Such a process can be tedious and costly. Accordingly, there is a need for a more convenient manner of delivering a precise dose of coffee prior to preparing a coffee drink.

SUMMARY

In accordance with embodiments disclosed herein, a coffee bean dispensing apparatus includes a closed loop system between a bean delivery device (e.g., a stepper motor driven gear wheel, a conveyor belt or a vibration table) and a weighing device positioned to weigh coffee beans delivered to a receptacle. It will be understood that while the term “weighing device” is used herein, the device may actually measure mass rather than weight. The weighing device provides feedback to the bean delivery mechanism (e.g., via a controller) to ensure that the delivery is stopped when a preset weight or mass of coffee beans for a desired dose is delivered to the receptacle.

In some embodiments, the bean delivery device is configured to deliver coffee beans with single-bean precision.
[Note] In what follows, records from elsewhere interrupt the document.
First-principles data

r2SCAN+rVV10//rev-vdW-DF2 gives cleavage of SiFN(CH₃)₂* into N(CH₃)₂* and SiF* on MnP-type RhSi(011) terminated by Si (axis convention b < a < c) (remark: the same calculation in rev-vdW-DF2 missed its lab check; the top lies below the separated reactants or products) an energy barrier for the surface reaction from the adsorbed initial state of 0.70 eV.

ωB97M-V/SMD//B3LYP-D4 predicts that the aqueous Ti(OH)₃-OTi(OH)₃ + HF reaction (Ti–O cleavage, TiO₂ cluster model) (3 additional explicit water molecules, 1 M etchant, pathway in which the metal first binds the incoming group) (remark: this method missed its lab check; the metal has fewer neighbors than in many solids, so may react far more easily than its film; the metal may hold too few waters; ωB97M-V's barriers on metals are below measured ones; forms with a further bridge, which can be much lower, were left out) has a gas-phase electronic contribution to the activation free energy at 25 °C of 96.9 kJ/mol, a continuum solvation contribution to the Gibbs energy of activation at 25 °C of -48.2 kJ/mol, a ΔZPE term of the free-energy barrier ΔG‡ at 25 °C of -3.4 kJ/mol, a thermal enthalpy correction to ΔG‡ (excluding ZPE) at 25 °C of -4.6 kJ/mol and an entropic component of the activation free energy (−TΔS, 25 °C) of 7.5 kJ/mol.

r2SCAN + one-dimensional multiphonon theory with HSE06 coupling gives a Ti interstitial (Tiᵢ) in silicon (total magnetic moment 2 μB for q = +2 and 3 μB for q = +1) (remark: one charge would lose its carrier to a band; this level is far from its measurements; depends on where the coupling is taken; such values missed their lab check badly, and real capture can be far faster) a hole capture cross-section σ_p at room temperature via direct multiphonon emission, defect charge q = +1 before capture of 1.4e-20 cm².

ωB97X-D3(BJ) predicts that gaseous SiCl3(SH)⁻ (doublet, anion of: trichloro(sulfanyl)silane) has a vibrational zero-point energy of 0.387 eV, a lowest harmonic frequency of 96 cm^-1 and a highest vibrational frequency in the harmonic approximation of 2766 cm^-1.

DFT (r2SCAN) predicts that Coᵢ migration in boron nitride (F-43m) (path: the lowest for long-range travel, charge 0) (remark: a rival form or path lies close; it may have changed its form; not checked against measurements) has a migration energy at +1% strain under uniaxial stress along [110], most favorable orientation of 0.838 eV.

DFT (r2SCAN) predicts that the substitutional-interstitial Si-B pair (Si on the Cu site) in copper (Fm-3m) (supercell, N_sites = 108) (remark: not checked against measurements; the lone B has another site of nearly the same energy; may not be converged with the k-mesh) has a binding energy (most stable structure identified, positive for attraction and negative for repulsion) of 0.017 eV.

LAK on r2SCAN geometries gives bulk GaAs (F-43m) in which 1.56% of the arsenic sites are occupied by carbon (impurity density 3.4×10²⁰ cm⁻³) (non-SOC calculation, ordered array of neutral impurities, host at its undoped r2SCAN lattice constants) (remark: the same calculation in HSE06 missed its lab check) a computed E_g(doped) − E_g(undoped), taken between host-like band edges of -0.107 eV.

ωB97M-V/C-PCM//B3LYP-D4 predicts that Si-C bond breaking by acid hydrolysis (H₃O⁺, aqueous) in the Si(NH₂)₃-CH₂SiH₃ cluster model of SiCN (with 3 extra explicit water molecules and 1 M etchant, via an associative route) (remark: this method missed its lab check) has a G(product complex) − G(separated reactants) at 25 °C of -165.7 kJ/mol.

harmonic transition-state theory on optB88-vdW//rev-vdW-DF2 gives the reaction Ta(NH2)(Cp)* → Ta(Cp)* + NH2* on N-terminated ε-TaN(10-11) (remark: the same calculation in rev-vdW-DF2 missed its lab check on barriers) a log10 of the forward rate constant in s⁻¹ at 200 °C of 8.1, a log10 of the forward rate constant in s⁻¹ at 300 °C of 9.0, a log10 of the forward rate constant in s⁻¹ at 400 °C of 9.7 and a log10 of the reverse rate constant in s⁻¹ at 300 °C, per site at unit coverages of 5.3.

HSE06 on r2SCAN geometries gives an O atom (neighbours Ga at 1.85 Å (which has 4 O), Ga at 1.86 Å (4 O), Zn at 1.90 Å (3 O); 2.54 Å from the defect) at interstitial H (charge 0; as H on metal; nearest metals Zn at 1.7 Å, In at 2.6 Å, In at 2.8 Å, In at 3.0 Å and Ga at 3.2 Å) in low-density a-InGaZnO₄ (ρ = 4.75 g/cm³) (remark: a learned potential made the glass; the structure isn't a minimum in HSE06; this form is never the stable one in HSE06) a ¹⁷O isotropic hyperfine coupling constant of -17.4 MHz, a principal ¹⁷O hyperfine coupling constant of smallest magnitude of -1.0 MHz, a ¹⁷O hyperfine principal value (intermediate in magnitude) of -1.4 MHz and a largest-magnitude ¹⁷O A-tensor principal component of -49.8 MHz.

For example, in one embodiment, the bean delivery device includes a toothed gear where the teeth are separated by a distance that accommodates one coffee bean, and walls on either side of the toothed gear can define a channel of a width also selected to accommodate one bean. A gate (e.g., a spring-loaded flap) is positioned adjacent to the gear to prevent the passage of beans from a storage area (e.g., bean hopper) upstream of the device to the receptacle in the absence of positive drive from a motor rotating the gear. Accordingly, only a single bean can pass from the upstream storage to the apparatus receptacle at one time. The motor drives a stream of beans that is only one bean in height and width (or cross section of the bean path), and can be stopped by a controller in response to the feedback loop indicating that the desired mass or weight has been reached. In another embodiment, the bean delivery device can include a conveyor belt. The conveyor belt can include features to limit the delivery to a single bean at a time, such as features defining a bean-sized pocket (e.g., teeth) and a scraping or gating mechanism (such as a spring-loaded flap), along with a channel with a limited width transverse to the direction of belt travel, to allow delivery of coffee beans with single-bean precision. In another embodiment, the bean delivery device can include a vibrating table with a slight slope, with a funnel that allows only one bean to pass at a time from the upstream storage to the apparatus receptacle.
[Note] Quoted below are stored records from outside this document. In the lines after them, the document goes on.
Q: What does r²SCAN+rVV10 give for the band of the wag of NH2 bonded to N (mixed with the N-N stretch of NH2 bonded to N; one mode per cell) at the reacting site after the step N-MoF5* + N2H4 → N-MoF4(NHNH2)* + HF (earlier: MoF6 binds at N-H and loses F as HF; one surface proton had also moved) on NH$_2$/NH-terminated β-Si$_3$N$_4$(0001) (6.0 NH$_2$ nm⁻², 6.0 NH nm⁻²) (supercell cross-section 1.5 nm²) (remark: such values missed their lab check in r2SCAN+rVV10; the product may have lower forms)?
A: The harmonic normal-mode frequency is 874 cm⁻¹ and the harmonic frequency of the deuterated isotopologue (D replacing H) is 701 cm⁻¹.

Q: What does ωB97X-D3(BJ) give for gaseous SiHClBr⁺ (singlet, cation of: bromochlorosilyl radical)?
A: The harmonic normal-mode frequency no. 1 of 6 counted from the lowest is 173 cm⁻¹, the harmonic normal-mode frequency no. 2 of 6 counted from the lowest is 500 cm⁻¹, the harmonic normal-mode frequency no. 3 of 6 counted from the lowest is 524 cm⁻¹, the harmonic normal-mode frequency no. 4 of 6 counted from the lowest is 707 cm⁻¹, the harmonic normal-mode frequency no. 5 of 6 counted from the lowest is 813 cm⁻¹ and the harmonic normal-mode frequency no. 6 of 6 counted from the lowest is 2361 cm⁻¹.

Q: What does r²SCAN+rVV10 give for the band of the symmetric Si-H stretch of SiH3 bonded to Si (one mode per cell) at the reacting site after the step SiH4(g) → SiH3* + H* (at an adatom and the nearest rest atom (bare Si and bare Si)) on clean Si(111)-2×2 with adatoms (supercell cross-section 1.5 nm²) (remark: the product may have lower forms)?
A: The harmonic normal-mode frequency is 2190 cm⁻¹, the 0→1 transition wavenumber (Morse oscillator estimate) is 2112 cm⁻¹ and the harmonic frequency of the deuterated isotopologue (D replacing H) is 1557 cm⁻¹.

Q: What does PBEsol give for the band of the bend of CH bonded to two C and Hf (mixed with the bend of OH bonded to two Al; the 6th highest in wavenumber of 8 such; one mode per cell) at the reacting site after the step O-H* + Hf(MeCp)2Me(OMe) → O-Hf(MeCp)2(OMe)* + CH4 on OH-terminated α-Al$_2$O$_3$(0001) with 15.3 bridging OH nm⁻² (supercell cross-section 1.4 nm²) (remark: such values missed their lab check in r2SCAN+rVV10; the product may have lower forms)?
A: The harmonic normal-mode frequency is 873 cm⁻¹.

Q: What does r2SCAN give for the beryllium–oxygen complex ($\mathrm{Be_{Ga}}$–$\mathrm{O_{N}}$) in hexagonal GaN (charge 0, C3v symmetry, local vibrational mode: the highest of 4, 2-fold degenerate) (remark: may lie within the host's longitudinal optical band)?
A: The mode frequency (harmonic) is 755 cm⁻¹ and the harmonic frequency from the reduced set of displacements used to compare functionals is 757 cm⁻¹.

Task: estimate the r²SCAN+rVV10 result for the band of the antisymmetric Hf-Cl stretch of Cl bonded to Hf (one mode per cell) at the reacting site before the step O-H* + O-HfCl3* → (O)2HfCl2* + HCl (earlier: HfCl4 binds at O-H and loses Cl as HCl) on amorphous SiO$_2$ slab bearing 4.1 OH per square nanometer of surface (supercell cross-section 1.5 nm²) (remark: such values missed their lab check in r2SCAN+rVV10; one small patch, and a learned potential made the glass; less sure, as it couples to atoms that were held).
Answer: harmonic normal-mode frequency 328 cm⁻¹ and harmonic frequency of the deuterated isotopologue (D replacing H) 323 cm⁻¹

Task: estimate the ωB97X-D3(BJ) result for gaseous Ru(N2) (name: (dinitrogen)ruthenium).
Answer: harmonic normal-mode frequency no. 1 of 4 counted from the lowest 316 cm⁻¹, harmonic normal-mode frequency no. 2 of 4 counted from the lowest 318 cm⁻¹, harmonic normal-mode frequency no. 3 of 4 counted from the lowest 463 cm⁻¹ and harmonic normal-mode frequency no. 4 of 4 counted from the lowest 2292 cm⁻¹

Task: estimate the RPBE at r²SCAN's lattice result for the vacancy–hydrogen complex ($\mathrm{Va_{In}}$–$\mathrm{H_{i}}$) in InGaZnO$_4$ (P2/m, monoclinic) (Ga and Zn ordered in rows, charge -2, Cs symmetry, local vibrational mode: the 3rd highest of 3, a bend or wag of H across its bond to O).
Answer: mode frequency (harmonic) 808 cm⁻¹

Task: estimate the ωB97X-D3(BJ) result for gaseous SiO2⁻ (doublet, anion of: silicon dioxide).
Answer: harmonic normal-mode frequency no. 1 of 3 counted from the lowest 349 cm⁻¹, harmonic normal-mode frequency no. 2 of 3 counted from the lowest 961 cm⁻¹ and harmonic normal-mode frequency no. 3 of 3 counted from the lowest 1231 cm⁻¹

Q: What does r²SCAN+rVV10 give for the band of the antisymmetric Hf-Cl stretch of Cl bonded to Hf (one mode per cell) at the reacting site after the step O-H* + HfCl4 → O-HfCl3* + HCl on Ge(100)-(2×1), with one OH and one H on each dimer, and every OH on the same side of the row (1.3 nm² cell) (remark: the product may have lower forms)?
A: The harmonic normal-mode frequency is 331 cm⁻¹ and the harmonic frequency of the deuterated isotopologue (D replacing H) is 330 cm⁻¹.

Q: What does RPBE at r²SCAN's lattice give for the carbon–silicon complex ($\mathrm{C_{O}}$–$\mathrm{Si_{Hf}}$) in baddeleyite-type HfO$_2$ (charge +4, at a 3-fold site of O, C1 symmetry, local vibrational mode: the 2nd highest of 3, mainly a stretch of O-C) (remark: its lab check passed, but had no case like this)?
A: The mode frequency (harmonic) is 1324 cm⁻¹.

Task: estimate the r2SCAN result for N on C's site next to interstitial O in 4H-SiC (P63mc) (4H polytype, charge +1, Cs symmetry, local vibrational mode: the 2nd highest of 2, in a phonon gap) (remark: its lab check passed, but had no case like this).
Answer: mode frequency (harmonic) 720 cm⁻¹ and harmonic vibrational frequency with the defect's ¹⁴N replaced by ¹⁵N 708 cm⁻¹

Task: estimate the rev-vdW-DF2 result for the band of the bend of SiH bonded to two Ge and Si (2 modes per cell) at the reacting site after the step SiH4(g) → SiH3* + H* (at the two atoms of one dimer (bare Si and bare Si)) on clean Si0.25Ge0.75(001)-2×1 (2.5 nm² cell) (remark: the product may have lower forms).
Answer: intensity-weighted band center in the harmonic approximation 580 cm⁻¹

Q: What does HSE06 at r²SCAN's lattice give for interstitial Si in zinc-blende SiGe (F-43m) (an ordered alloy, charge 0, C1 symmetry, local vibrational mode: the highest of 4)?
A: The harmonic frequency calculated in the 64-atom host supercell with one k-point is 490 cm⁻¹.

Task: estimate the ωB97X-D3(BJ) result for gaseous InFI2 (name: fluorodiiodoindium).
Answer: harmonic normal-mode frequency no. 1 of 6 counted from the lowest 49 cm⁻¹, harmonic normal-mode frequency no. 2 of 6 counted from the lowest 96 cm⁻¹, harmonic normal-mode frequency no. 3 of 6 counted from the lowest 113 cm⁻¹, harmonic normal-mode frequency no. 4 of 6 counted from the lowest 195 cm⁻¹, harmonic normal-mode frequency no. 5 of 6 counted from the lowest 270 cm⁻¹ and harmonic normal-mode frequency no. 6 of 6 counted from the lowest 605 cm⁻¹

Task: estimate the r2SCAN result for the fluorine–hydrogen complex ($\mathrm{F_{S}}$–$\mathrm{H_{i}}$) in molybdenite (MoS$_2$) (P6$_3$/mmc, hexagonal) (2H polytype, at the measured lattice, charge 0, Cs symmetry, local vibrational mode: the 3rd highest of 3, a bend or wag of H across its bonds to Mo and F).
Answer: mode frequency (harmonic) 663 cm⁻¹ and harmonic frequency with the defect's H replaced by D 503 cm⁻¹

Q: What does rev-vdW-DF2 give for the band of the torsion of OH2 bonded to Al (mixed with the Al-O stretch of OH bonded to Al; bend of OH bonded to Al; one mode per cell) on AlN(0001) covered by 3/4 ML OH + 1/4 ML H$_2$O at Al atop sites (supercell cross-section 1.0 nm²) (remark: the slab has an unscreened polarization field)?
A: The harmonic normal-mode frequency is 750 cm⁻¹.

Q: What does r²SCAN+rVV10 give for the band of the rock of CH3 bonded to Si (mixed with the antisymmetric Si-C stretch of CH3 bonded to Si; the 3rd highest in wavenumber of 3 such; 3 modes per cell) at the reacting site after the step O-H* + SiMe3(NMe2) → O-SiMe3* + HNMe2 on hydroxylated bixbyite In$_2$O$_3$(111) surface with 3.4 bridging OH/nm² (supercell cross-section 1.8 nm²) (remark: such values missed their lab check in r2SCAN+rVV10; noisy force constants; the product may have lower forms)?
A: The intensity-weighted band center in the harmonic approximation is 674 cm⁻¹ and the harmonic frequency of the deuterated isotopologue (D replacing H) is 539 cm⁻¹.

Task: estimate the PBEsol at r²SCAN's lattice result for a vacancy of O next to interstitial H in rutile SnO2 (P42/mnm) (charge +1, C2v symmetry, local vibrational mode: the 3rd highest of 3) (remark: the H fills the vacancy; may lie within the host's longitudinal optical band).
Answer: mode frequency (harmonic) 720 cm⁻¹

In some embodiments, the bean delivery device is configured for multi-mode or multi-step dispensation. In a first mode, the apparatus operates in a rapid initial dispensing mode, and in a second mode, the apparatus operates in a slower or more controlled subsequent dispensing mode as the target weight or mass is approached, allowing for single-bean precision without overshoot, while at the same time providing faster overall delivery. Illustrated embodiments have two modes, but the skilled artisan will appreciate that 3 or more modes can be provided. In one embodiment, the bean delivery device includes a dual speed motor. In a first mode, the apparatus operates at a relatively fast speed of dispensation that may risk overshoot if continued to the target weight or mass. However, feedback from the weighing device to a controller instructs the motor to step down to a lower speed for the second mode, when the target weight or mass is approached, to avoid overshoot. At the lower speed, the feedback from the weighing device has precise enough control over the delivery to stop the delivery mechanism with single-bean (or about 0.1 g) precision. For different types of coffee, a single bean may represent an average of 0.08 g to about 0.13 g. In another embodiment, the bean delivery device includes two or more delivery mechanisms. At least one mechanism provides gross dispensation for faster delivery, and at least one mechanism provides finer control for the feedback to allow for single-bean (or about 0.1 g) precision. In an illustrated example, the teeth pitch on two different gear mechanisms through which the beans pass en route to the apparatus receptacle can be different for the gross dispensation delivery mechanism and the fine-control mode. The gross dispensation mechanism might allow multiple beans to pass to the apparatus receptacle at one time, while the fine control mechanism allows only a single bean to pass at one time. In the first mode, either only the gross dispensation mechanism is operated, or both the gross dispensation and the fine control mechanisms are operated together. In the second mode, only the fine control mechanism is operated. In still another embodiment, multiple different delivery modes can employ multiple different dispensation mechanisms and speeds.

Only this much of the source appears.